Waldau’s course explores the questions: How have religions been involved in the good and bad images of animals we are surrounded with today? What are the prospects for non-human animals in the religions of today and in the future?

“The courses I teach are one of the few places where students come in and say, ‘I like animals.’ You don’t hear that that in many places in the university. But in my class, I ask people, ‘How is it that you’ve come to your level of confidence about other animals on the Earth?’ Each of us has a unique history with other animals in the sense that we’ve all met different individual animals. Digging down into this personal history is what I call ‘doing a personal archaeology.’ I ask each student, for example, ‘Have you met certain dogs and cats that you see as distinct animals, distinct from one another?’ Examine your own life, and you’ll see that we all have a unique set of non-humans we’ve met. Think of the dogs and cats you’ve loved, and they are different from the ones I’ve loved. So how is it that society, through its laws and other devices, treats them all as uniform?”

Waldau has thought and spoken so much about the topic that a conversation with him is like coming into the middle of a fascinating lecture and hearing new ways of using language and thought. He speaks in an engaging, non-stop style, leaving his listener trying to catch up as new idea is piled upon new idea. He uses the term non-human animals instead of animals and the phrase “animal protection” instead of “animal rights.”

Web of life
“Probably most people haven’t thought about non-human animals and religion,” he said. “The first question students usually ask is ‘Do non-human animals go to heaven?’ That generates an animated discussion. But there are other issues that are much more serious and relevant to our lives.”

Waldau believes we are living in an era that is dismissive of animals. Yet other cultures and societies have been able to fully appreciate that humans are animals, too, and that we all share the Earth.

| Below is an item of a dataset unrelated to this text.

Simulation summary

NdNiSb (P63mc, hexagonal) was studied in DFT-r2SCAN, where its atomic volume equals 22.6 Å^3/atom. BiICl2 (P-1, triclinic) was studied in vdW-DF3-opt2, where its decomposition energy (negative if stable) equals 17 meV atom⁻¹. a (112)-oriented BaPd2Sb2 surface (I4/mmm, tetragonal) was studied in r²SCAN+rVV10, where its electron work function equals 3.86 eV. Within DFT-r2SCAN, NpCu4Si2 (Cmmm, orthorhombic) is found to have a mass density of 8.86 g/cm3, an atomisation energy per atom of 4.50 eV atom⁻¹ and a density of states at the Fermi level of 0.392 per eV per atom. the complex of 3-fold coordinated F with an adjacent Sn atom in the polar HfO2 polymorph at a chemical potential offset Δμ(O) = −2 eV was studied in VASP (HSE06 single points, Freysoldt), where its optical trap depth E_opt for the first electron equals 3.14 eV and its binding energy (BE) equals -0.149 eV. HO–Si–S–Si–OH dimers at +0.5% strain was studied in DFT-PBE, where its sum of the strain and steric energies equals 0.14 eV per dimer and its ionization potential (IP) equals 4.64 eV. Ce2N3H (P3m1, trigonal) (spin polarization neglected) was studied in r²SCAN+rVV10, where its atomic volume equals 12.9 Å^3/atom. ordered UFe2Ge0.5Si1.5 (Amm2, orthorhombic) was studied in DFT-r2SCAN, where its E_form equals -0.38 eV atom⁻¹. Within DFT-r2SCAN, Ti3Nb2Ge3 (I4/m, tetragonal) is found to have a theoretical VBM–CBM gap of 0.00 eV. Within VASP (PBEsol with hybrid band edges), GaAs, doped with 10^18.16 cm⁻³ Zn, grown at 400 °C with anion share 0.55 is found to have a log10 of the hole concentration in cm⁻³ of 18.11, an acceptor binding energy of 0.0223 eV, a log10 of the compensating charge concentration in cm⁻³ of 12.42 and a chemical-potential supersaturation of -0.195 eV. RaRh2Ge2 (I4/mmm, tetragonal) was studied in DFT-r2SCAN, where its mass density equals 8.52 g/cm3, its decomposition energy (negative if stable) equals -118 meV atom⁻¹, its atomisation energy per atom equals 4.77 eV atom⁻¹ and its density of states at the Fermi level equals 0.25 per eV per atom. Within DFT-r2SCAN, the (001) surface of YScGe2 (Pmmn) is found to have a surface energy of 1.01 J/m^2. ErMn2Ge2 (I4/mmm, tetragonal) was studied in DFT-r2SCAN (remark: 4f moments left out), where its net spin moment equals 0.00 μB per atom. NaNi2P2 (I4/mmm, tetragonal) was studied in DFT-PBE, where its E_form equals -0.53 eV atom⁻¹. Within DFT-r2SCAN, Ca2BiVO6 (Cmc21, orthorhombic) is found to have a net spin moment of 0.00 μB per atom. Within DFT-r2SCAN, CaAl2O4 (P21/m, monoclinic) is found to have a mass density of 3.48 g/cm3, a decomposition energy (negative if stable) of 12 meV atom⁻¹ and an atomisation energy per atom of 6.26 eV atom⁻¹. Measurements on CaAl2O4 (P21/c) find a density of 2.981 g/cm³ (298 K). Within RPBE, a (110)-oriented MnBi2 surface (I4/mcm, tetragonal) is found to have a DFT (RPBE) adsorption energy for H* of 0.48 eV, an E_ads of CH3 (RPBE) of 1.32 eV and a relative adsorption energy Ead(H) − Ead(CH3) at the RPBE level of -0.84 eV. NbWO5Br (P21, monoclinic) was studied in DFT-r2SCAN, where its net spin moment equals 0.00 μB per atom. CdSe2O5 (C2/c) was studied in DFT-r2SCAN, where its E_form equals -0.97 eV atom⁻¹. Experiment gives CdSe2O5 (phase not stated) a formation enthalpy of -828 kJ/mol, or -1.07 eV/atom (298.15 K). CsCl-type LiAu (Pm-3m) was studied in DFT-r2SCAN, where its mass density equals 11.39 g/cm3, its atomisation energy per atom equals 3.02 eV atom⁻¹ and its density of states at the Fermi level equals 0.222 per eV per atom. Ru/Co3/Cu2 at +1.1% strain was studied in DFT-PBEsol, where its strain energy E_strain of the magnet/cap stack equals 2.45 J/m^2. KYCu2P2 (P-3m1, trigonal) (face: (0 0 1)) was studied in a learned potential, on slabs that it relaxed and DFT didn't, where its area-weighted surface energy of the Wulff shape (MLIP-relaxed slabs, no DFT relaxation) equals 0.85 J/m^2, its area fraction of the dominant facet family in the Wulff shape (MLIP-relaxed slabs, no DFT relaxation) equals 29 %, its equilibrium morphology flatness from MLFF-optimised slabs without DFT re-optimisation equals 1.54, its elongation of the Wulff polyhedron based on surface slabs relaxed by a machine-learned force field instead of DFT equals 1, its sphericity of the equilibrium crystal shape from slabs relaxed with a machine-learning potential rather than DFT equals 0.90 and its relative area of the {001} form in the equilibrium morphology (slabs optimised with a machine-learning force field, not by DFT) equals 29 %. pyrochlore La2Hf2O7 was studied in r²SCAN+rVV10, where its E_form equals -3.90 eV atom⁻¹. Within r²SCAN+rVV10, K3LuI6 (R-3, rhombohedral) is found to have an E_form of -1.61 eV atom⁻¹.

“So many cultures have seen the animals issue differently than we do. Many have recognized other animals as our cousins or ancestors, and some even tell stories of them as ancestral marriage partners. There are lots of stories in indigenous traditions that say something like, ‘originally there was a fox and a man, and they got married.’ For indigenous people, such stories reflect basic recognition that we’re all in this web of life together, and of course, we’re related. In our culture, though, if I push to our obvious connection to other animals, people start to get uncomfortable, and part of this is religious resistance to the basic idea that we are connected to other living beings.”

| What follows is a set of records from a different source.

Computed values

Within HSE, a Se_O center (4-fold site) in A-La₂O₃ (1-in-27 replacement) is found to have a calculated width of the largest electronic gap close to EF of 4.487 eV and a calculated energy gap between occupied and unoccupied states of 4.487 eV. Measurements on undoped La2O3 (P-3m1) find a band gap of 5.7 eV.
A neutral Cd interstitial in K2CdAsH (space group P21/m) (30-atom cell) was studied in DD-RSH-CAM, where its calculated width of the largest electronic gap close to EF equals 1.813 eV and its calculated energy gap between occupied and unoccupied states equals 1.813 eV.
Within r2SCAN+D3(BJ), Cu substituting for Zn in Sr3ZnPtO6 (space group R-3c) (1 in 4) is found to have a calculated width of the largest electronic gap close to EF of 1.555 eV and a calculated energy gap between occupied and unoccupied states of 1.311 eV.
Within HSE, a Mo_Zn center in hexagonal ZnTe (space group P6₃mc, No. 186) (1-in-18 replacement) (remark: doubtful: a missing or small moment may come from starting with too little spin, or none) is found to have a calculated width of the largest electronic gap close to EF of 1.406 eV and a calculated energy gap between occupied and unoccupied states of 1.406 eV. In experiments on ZnTe (P63mc), the band gap is 2.3 eV (nanostructure, micro-photoluminescence of single nanowires at room temperature).
Within vdW-DF-cx, an Al_Cd center in PbCdI₄ (space group C2/m, No. 12) (1-in-6 replacement) is found to have a calculated width of the largest electronic gap close to EF of 1.239 eV and a calculated energy gap between occupied and unoccupied states of 0.000 eV.
Within HSE, ReGaSi (space group P4/nmm, No. 129) is found to have a calculated width of the largest electronic gap close to EF of 0.705 eV and a calculated energy gap between occupied and unoccupied states of 0.705 eV.
Within HSE, a Rbᵢ⁰ center in glaserite-type Rb₁.₅Na₀.₅RuO₄ (28 atoms per supercell) is found to have a calculated width of the largest electronic gap close to EF of 1.232 eV, a calculated energy gap between occupied and unoccupied states of 0.054 eV, a total spin moment ms of the cell of 7 μB and a largest local spin magnetic moment μ_spin of 0.935 μB.
Within HSE, a V_Zn⁰ center (next to 4 S) in Cd₂ZnS₂Se (space group R3, No. 146) (48 atoms per supercell) is found to have a calculated width of the largest electronic gap close to EF of 2.092 eV and a calculated energy gap between occupied and unoccupied states of 0.000 eV.
A neutral H vacancy in HNiOF (space group R3m) (28-atom cell) was studied in HSE, where its calculated width of the largest electronic gap close to EF equals 2.715 eV, its calculated energy gap between occupied and unoccupied states equals 2.192 eV, its total spin moment ms of the cell equals 15 μB and its largest local spin magnetic moment μ_spin equals 1.804 μB.
tetradymite (Bi₂Te₂S) (space group R-3m, No. 166) was studied in DFT-LDA, where its calculated width of the largest electronic gap close to EF equals 0.278 eV and its calculated energy gap between occupied and unoccupied states equals 0.278 eV. Measurements on it find a band gap of 0.22 eV (polycrystal, from the Seebeck coefficient against temperature).
CsRbHgSn (space group Amm2) was studied in HSE, where its calculated width of the largest electronic gap close to EF equals 0.606 eV and its calculated energy gap between occupied and unoccupied states equals 0.606 eV.
A Cd_Zn center in ilmenite-type ZnSiO₃ (space group R-3, No. 148) (1-in-8 replacement) was studied in HSE, where its calculated width of the largest electronic gap close to EF equals 5.630 eV and its calculated energy gap between occupied and unoccupied states equals 5.630 eV.
Within TASK, a P_S center (site 2 of 2) in RbAg₃S₂ (space group C2/m, No. 12) (1-in-12 replacement) is found to have a calculated width of the largest electronic gap close to EF of 1.033 eV and a calculated energy gap between occupied and unoccupied states of 0.000 eV.
Within DFT-LDA, InGaSe2 (space group P-6m2) is found to have a calculated width of the largest electronic gap close to EF of 0.284 eV and a calculated energy gap between occupied and unoccupied states of 0.284 eV.
Within HSE, a Mn_Fe center (next to 2 Se and 4 Te) in ordered FeTe₁.₅Se₀.₅ (space group Pm, No. 6) (1-in-8 replacement) is found to have a calculated width of the largest electronic gap close to EF of 0.608 eV, a calculated energy gap between occupied and unoccupied states of 0.608 eV, a total spin moment ms of the cell of 1.002 μB and a largest local spin magnetic moment μ_spin of 2.007 μB.
PtSe (space group P4₂/m, No. 84) was studied in HSE, where its calculated width of the largest electronic gap close to EF equals 0.931 eV and its calculated energy gap between occupied and unoccupied states equals 0.931 eV.
SrSiO3 (space group Pm-3m) was studied in DD-PBE0, where its calculated width of the largest electronic gap close to EF equals 5.801 eV and its calculated energy gap between occupied and unoccupied states equals 5.801 eV.
Within PBEsol0, ordered InP₀.₆₂₅As₀.₃₇₅ (space group P3m1, No. 156) is found to have a calculated width of the largest electronic gap close to EF of 1.508 eV and a calculated energy gap between occupied and unoccupied states of 1.508 eV.
A neutral In vacancy (4-fold site) in Ba2In2O5 (space group Pmm2) (36-atom cell) was studied in r²SCAN (remark: doubtful: the moment doesn't fit the electron count, so bands are partly filled on this k-mesh), where its calculated width of the largest electronic gap close to EF equals 1.679 eV and its calculated energy gap between occupied and unoccupied states equals 0.000 eV. As measured, Ba2In2O5 (Ima2) has an optical gap of 2.94 eV (at an unstated temperature, by diffuse reflectance spectroscopy, on a polycrystal).
Within HSE, Cd₃Zn₄S₃Te₄ (space group R3m, No. 160) is found to have a calculated width of the largest electronic gap close to EF of 0.783 eV and a calculated energy gap between occupied and unoccupied states of 0.783 eV.
Within PBE0, CdZnGeO₄ (space group Cm, No. 8) is found to have a calculated width of the largest electronic gap close to EF of 2.905 eV and a calculated energy gap between occupied and unoccupied states of 2.905 eV.
A Sn_Si center in ordered CdSiP₁.₅As₀.₅ (space group C2, No. 5) (doped with 8.33% tin) was studied in B1WC (remark: doubtful: differences from other cells or methods may come from unequal k-meshes, smearings or other settings), where its calculated width of the largest electronic gap close to EF equals 2.073 eV and its calculated energy gap between occupied and unoccupied states equals 2.073 eV.
Within optB88-vdW, Ir substituting for Bi (site 2 of 2) in GeBi4Te7 (space group P-3m1) (1 in 12) is found to have a calculated width of the largest electronic gap close to EF of 0.369 eV and a calculated energy gap between occupied and unoccupied states of 0.369 eV. Measurements on undoped GeBi4Te7 (P-3m1) find a band gap of 0.22 eV (0 K).
Within GW (G0W0@r2SCAN), a S_As center in Rb₂GeAs₂ (space group Ibam, No. 72) (1-in-12 replacement) is found to have a calculated width of the largest electronic gap close to EF of 1.126 eV and a calculated energy gap between occupied and unoccupied states of 1.126 eV.
A P_Si center (site 8 of 10) in SnGeSi₁₀ (space group Pmm2, No. 25) (1-in-20 replacement) was studied in TPSSh, where its calculated width of the largest electronic gap close to EF equals 0.461 eV and its calculated energy gap between occupied and unoccupied states equals 0.000 eV.
A V_Mg⁰ center (next to 4 Te) in ordered MgS₀.₂₅Te₀.₇₅ (space group Pmm2, No. 25) (32 atoms per supercell) was studied in DD-r2SCANH, where its calculated width of the largest electronic gap close to EF equals 1.812 eV, its total spin moment ms of the cell equals 1.999 μB and its largest local spin magnetic moment μ_spin equals 0.321 μB.
Within HSE, Te substituting for Cl (site 2 of 2) in Rb4AuICl2 (space group P2/m) (1 in 8) is found to have a calculated width of the largest electronic gap close to EF of 2.349 eV, a calculated energy gap between occupied and unoccupied states of 1.193 eV and a total spin moment ms of the cell of 1 μB.
BiTaO₄ (space group Pnc2, No. 30) was studied in HISS, where its calculated width of the largest electronic gap close to EF equals 5.059 eV and its calculated energy gap between occupied and unoccupied states equals 5.059 eV. Experimentally, BiTaO4 (phase not stated) has a band gap of 2.6 eV.
Within DD-RSH-CAM, a La_Ba center in BaSF (space group C2/m, No. 12) (1-in-8 replacement) is found to have a calculated width of the largest electronic gap close to EF of 3.228 eV, a calculated energy gap between occupied and unoccupied states of 3.228 eV, a total spin moment ms of the cell of 1 μB and a largest local spin magnetic moment μ_spin of 0.333 μB. In experiments on undoped BaSF (C2/m), the band gap is 2.7 eV (optical reflectance).
Within HSE, a Cr_Mn center in LaMnF₅ (space group C2/c, No. 15) (1-in-4 replacement) (remark: not the ground state) is found to have a calculated width of the largest electronic gap close to EF of 3.685 eV, a calculated energy gap between occupied and unoccupied states of 3.685 eV, a total spin moment ms of the cell of 19 μB and a largest local spin magnetic moment μ_spin of 4.411 μB.
A V_Ca⁰ center (site 1 of 2) in KCa₂O₆I (space group R3, No. 146) (40 atoms per supercell) was studied in DD-r2SCANH, where its calculated width of the largest electronic gap close to EF equals 3.160 eV, its calculated energy gap between occupied and unoccupied states equals 1.262 eV, its total spin moment ms of the cell equals 2 μB and its largest local spin magnetic moment μ_spin equals 0.504 μB.
Within r²SCAN, a Zn_Mg⁰ center (site 2 of 2) in ordered Mg₀.₇₅Zn₀.₂₅O (space group C2/c, No. 15) (32 atoms per supercell) is found to have a calculated width of the largest electronic gap close to EF of 3.694 eV and a calculated energy gap between occupied and unoccupied states of 3.694 eV.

But religion is not the only entity creating the current dismissive attitude toward non-human animals, he said.

“When you think of what happens to today’s food animals, it is not based on religion. Those sorts of methods were produced by industrialized capitalism and the relentless drive toward efficiencies,” Waldau said, referring to factory-farming, a means of raising food animals that critics say is inhumane and harmful to the environment.

Waldau tries to impart to his students the realization that they have choices about the future. “Students are inheriting a world that is radically impoverished in terms of non-human animals. Worldwide, we are knocking down hundreds of species each day, and it seems to me that a fundamental challenge is this: Can our children accomplish a re-enchantment of the world through living side by side with other lives? That would be a fuller world.”

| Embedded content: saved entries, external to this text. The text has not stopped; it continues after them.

Calculated properties

Zr<sub>4</sub>WC<sub>4</sub> (#87); HSE06 hybrid DFT; elastic stiffness coefficient c<sub>33</sub>: 421.0 GPa; elastic stiffness coefficient c<sub>44</sub>: 125.9 GPa; ν<sub>H</sub>: 0.217; aggregate compressional wave velocity V<sub>P</sub>: 7.202 km/s; isotropic aggregate V<sub>S</sub>: 4.332 km/s; Debye temperature from elastic wave velocities: 599.1 K
TaTi<sub>3</sub>Bi<sub>2</sub>P<sub>2</sub> (#156); DFT-LDA; elastic stiffness coefficient c<sub>33</sub>: 198.4 GPa; elastic stiffness coefficient c<sub>44</sub>: 116.0 GPa; ν<sub>H</sub>: 0.255; aggregate compressional wave velocity V<sub>P</sub>: 4.986 km/s; isotropic aggregate V<sub>S</sub>: 2.859 km/s; Debye temperature from elastic wave velocities: 361.0 K
CuAl<sub>3</sub>P<sub>2</sub>S<sub>2</sub> (#115), lattice fixed to that of CuAl<sub>3</sub>P<sub>2</sub>Se<sub>2</sub>; r2SCAN meta-GGA; elastic stiffness coefficient c<sub>33</sub>: 94.86 GPa; elastic stiffness coefficient c<sub>44</sub>: 51.46 GPa; ν<sub>H</sub>: 0.220; aggregate compressional wave velocity V<sub>P</sub>: 6.614 km/s; isotropic aggregate V<sub>S</sub>: 3.965 km/s; Debye temperature from elastic wave velocities: 472.9 K
SrZnSi<sub>2</sub>O<sub>6</sub> (#148); DFT (PBEsol); elastic stiffness coefficient c<sub>33</sub>: 224.4 GPa; elastic stiffness coefficient c<sub>44</sub>: 29.19 GPa; ν<sub>H</sub>: 0.286; aggregate compressional wave velocity V<sub>P</sub>: 7.212 km/s; isotropic aggregate V<sub>S</sub>: 3.951 km/s; Debye temperature from elastic wave velocities: 571.9 K
Zr<sub>2</sub>PdNi<sub>3</sub>In<sub>2</sub> (#115); DFT (PBEsol); elastic stiffness coefficient c<sub>33</sub>: 202.5 GPa; elastic stiffness coefficient c<sub>44</sub>: 69.44 GPa; ν<sub>H</sub>: 0.352; aggregate compressional wave velocity V<sub>P</sub>: 4.963 km/s; isotropic aggregate V<sub>S</sub>: 2.371 km/s; Debye temperature from elastic wave velocities: 316.7 K
Mg<sub>4</sub>Pt<sub>2</sub>PdAg (#166); r2SCAN meta-GGA; elastic stiffness coefficient c<sub>33</sub>: 197.3 GPa; elastic stiffness coefficient c<sub>44</sub>: 27.76 GPa; ν<sub>H</sub>: 0.367; aggregate compressional wave velocity V<sub>P</sub>: 4.070 km/s; isotropic aggregate V<sub>S</sub>: 1.864 km/s; Debye temperature from elastic wave velocities: 247.8 K
TaNbTe (P4mm); rVV10; elastic stiffness coefficient c<sub>33</sub>: 63.67 GPa; elastic stiffness coefficient c<sub>44</sub>: 9.69 GPa; ν<sub>H</sub>: 0.330
CsInZnF<sub>6</sub> (#149); DFT (PBEsol); elastic stiffness coefficient c<sub>33</sub>: 33.55 GPa; elastic stiffness coefficient c<sub>44</sub>: 11.77 GPa; ν<sub>H</sub>: 0.327; aggregate compressional wave velocity V<sub>P</sub>: 3.428 km/s; isotropic aggregate V<sub>S</sub>: 1.736 km/s; Debye temperature from elastic wave velocities: 217.3 K
BaMgPb (P4/nmm); r2SCAN meta-GGA; elastic stiffness coefficient c<sub>33</sub>: 46.90 GPa; elastic stiffness coefficient c<sub>44</sub>: 18.00 GPa; ν<sub>H</sub>: 0.222; aggregate compressional wave velocity V<sub>P</sub>: 3.127 km/s; isotropic aggregate V<sub>S</sub>: 1.870 km/s; Debye temperature from elastic wave velocities: 189.8 K
Ba<sub>2</sub>Pt<sub>2</sub>Pd<sub>2</sub>As<sub>3</sub> (#119); DFT (PBEsol); elastic stiffness coefficient c<sub>33</sub>: 167.1 GPa; elastic stiffness coefficient c<sub>44</sub>: 39.21 GPa; ν<sub>H</sub>: 0.333; aggregate compressional wave velocity V<sub>P</sub>: 3.987 km/s; isotropic aggregate V<sub>S</sub>: 1.995 km/s; Debye temperature from elastic wave velocities: 239.9 K
Ca<sub>4</sub>BiSe<sub>2</sub>Cl (#139); r2SCAN meta-GGA; elastic stiffness coefficient c<sub>33</sub>: 82.11 GPa; elastic stiffness coefficient c<sub>44</sub>: 22.49 GPa; ν<sub>H</sub>: 0.227; aggregate compressional wave velocity V<sub>P</sub>: 4.375 km/s; isotropic aggregate V<sub>S</sub>: 2.600 km/s; Debye temperature from elastic wave velocities: 281.6 K
rutile hafnium dioxide; r2SCAN meta-GGA; elastic stiffness coefficient c<sub>33</sub>: 506.7 GPa; elastic stiffness coefficient c<sub>44</sub>: 113.2 GPa; ν<sub>H</sub>: 0.294; vs observed: HfO2 (phase not stated): Poisson's ratio = 0.2
Fe<sub>2</sub>ZnSi (#123); DFT (PBEsol) (remark: doubtful); elastic stiffness coefficient c<sub>33</sub>: 268.5 GPa; ν<sub>H</sub>: 0.281; aggregate compressional wave velocity V<sub>P</sub>: 6.666 km/s
Sc<sub>4</sub>InSnC<sub>2</sub> (#187), lattice fixed to that of Ti<sub>4</sub>InSnC<sub>2</sub>; DFT (PBEsol); elastic stiffness coefficient c<sub>33</sub>: 372.1 GPa; elastic stiffness coefficient c<sub>44</sub>: 96.60 GPa; ν<sub>H</sub>: 0.318; aggregate compressional wave velocity V<sub>P</sub>: 7.199 km/s; isotropic aggregate V<sub>S</sub>: 3.718 km/s; Debye temperature from elastic wave velocities: 506.9 K
COSe (#160); HSE06+D3(BJ); elastic stiffness coefficient c<sub>33</sub>: 30.79 GPa; elastic stiffness coefficient c<sub>44</sub>: 2.43 GPa; ν<sub>H</sub>: 0.250
KHF2 (P63/mmc), on the lattice of TlHF2; Hartree-Fock; elastic stiffness coefficient c<sub>33</sub>: 23.84 GPa; elastic stiffness coefficient c<sub>44</sub>: 3.31 GPa; ν<sub>H</sub>: 0.166; aggregate compressional wave velocity V<sub>P</sub>: 2.619 km/s; isotropic aggregate V<sub>S</sub>: 1.658 km/s; Debye temperature from elastic wave velocities: 192.4 K
Ti4CdSiC2 (P-6m2), on the lattice of Ti4InSiC2; HSE06 hybrid DFT; elastic stiffness coefficient c<sub>33</sub>: 298.0 GPa; elastic stiffness coefficient c<sub>44</sub>: 92.17 GPa; ν<sub>H</sub>: 0.215; aggregate compressional wave velocity V<sub>P</sub>: 7.405 km/s; isotropic aggregate V<sub>S</sub>: 4.462 km/s; Debye temperature from elastic wave velocities: 613.4 K
ZrTe2 (P63mc); rVV10; elastic stiffness coefficient c<sub>33</sub>: 41.53 GPa; elastic stiffness coefficient c<sub>44</sub>: 8.40 GPa; ν<sub>H</sub>: 0.277
Zr2AgNi3In2 (P-4m2); r2SCAN meta-GGA; elastic stiffness coefficient c<sub>33</sub>: 176.6 GPa; elastic stiffness coefficient c<sub>44</sub>: 61.66 GPa; ν<sub>H</sub>: 0.348; aggregate compressional wave velocity V<sub>P</sub>: 4.823 km/s; isotropic aggregate V<sub>S</sub>: 2.330 km/s; Debye temperature from elastic wave velocities: 306.9 K
RbCdCl2Br (P4/mmm); CAM-B3LYP; elastic stiffness coefficient c<sub>33</sub>: 53.19 GPa; elastic stiffness coefficient c<sub>44</sub>: 10.62 GPa; ν<sub>H</sub>: 0.313; aggregate compressional wave velocity V<sub>P</sub>: 3.669 km/s; isotropic aggregate V<sub>S</sub>: 1.913 km/s; Debye temperature from elastic wave velocities: 203.8 K
CoB (I41/amd); DFT (PBEsol); elastic stiffness coefficient c<sub>33</sub>: 574.3 GPa; elastic stiffness coefficient c<sub>44</sub>: 171.3 GPa; ν<sub>H</sub>: 0.301; aggregate compressional wave velocity V<sub>P</sub>: 8.239 km/s; isotropic aggregate V<sub>S</sub>: 4.395 km/s; Debye temperature from elastic wave velocities: 743.5 K; vs observed: CoB (Pnma): Debye temperature = 696 K (calorimetric, low-temperature specific heat)
Nb<sub>5</sub>W<sub>4</sub>Co (#123); DFT (PBEsol) (remark: not the ground state; doubtful); elastic stiffness coefficient c<sub>33</sub>: 376.9 GPa; elastic stiffness coefficient c<sub>44</sub>: 55.94 GPa; ν<sub>H</sub>: 0.358; aggregate compressional wave velocity V<sub>P</sub>: 5.125 km/s; isotropic aggregate V<sub>S</sub>: 2.409 km/s; Debye temperature from elastic wave velocities: 320.4 K
Ag<sub>2</sub>Rh<sub>5</sub> (#139); DFT (PBEsol); elastic stiffness coefficient c<sub>33</sub>: 292.6 GPa; elastic stiffness coefficient c<sub>44</sub>: 105.3 GPa; ν<sub>H</sub>: 0.298; aggregate compressional wave velocity V<sub>P</sub>: 5.402 km/s; isotropic aggregate V<sub>S</sub>: 2.900 km/s; Debye temperature from elastic wave velocities: 396.6 K
ScTi<sub>2</sub>B<sub>6</sub> (#191); HSE06 hybrid DFT; elastic stiffness coefficient c<sub>33</sub>: 461.6 GPa; elastic stiffness coefficient c<sub>44</sub>: 255.2 GPa; ν<sub>H</sub>: 0.105; aggregate compressional wave velocity V<sub>P</sub>: 11.83 km/s; isotropic aggregate V<sub>S</sub>: 7.856 km/s; Debye temperature from elastic wave velocities: 1236 K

The basic question in his course, Waldau said, is one of ethics. “Who are the others? Are they just people in our family or just people in our city or our race? Just people of our own sex? Just our own species? Of course not. If we educate more openly about our history and possibilities with non-human animals, our children and their children will be fabulously more wealthy and imaginative than we can be. The alternative is having an impoverished world view where just humans count.”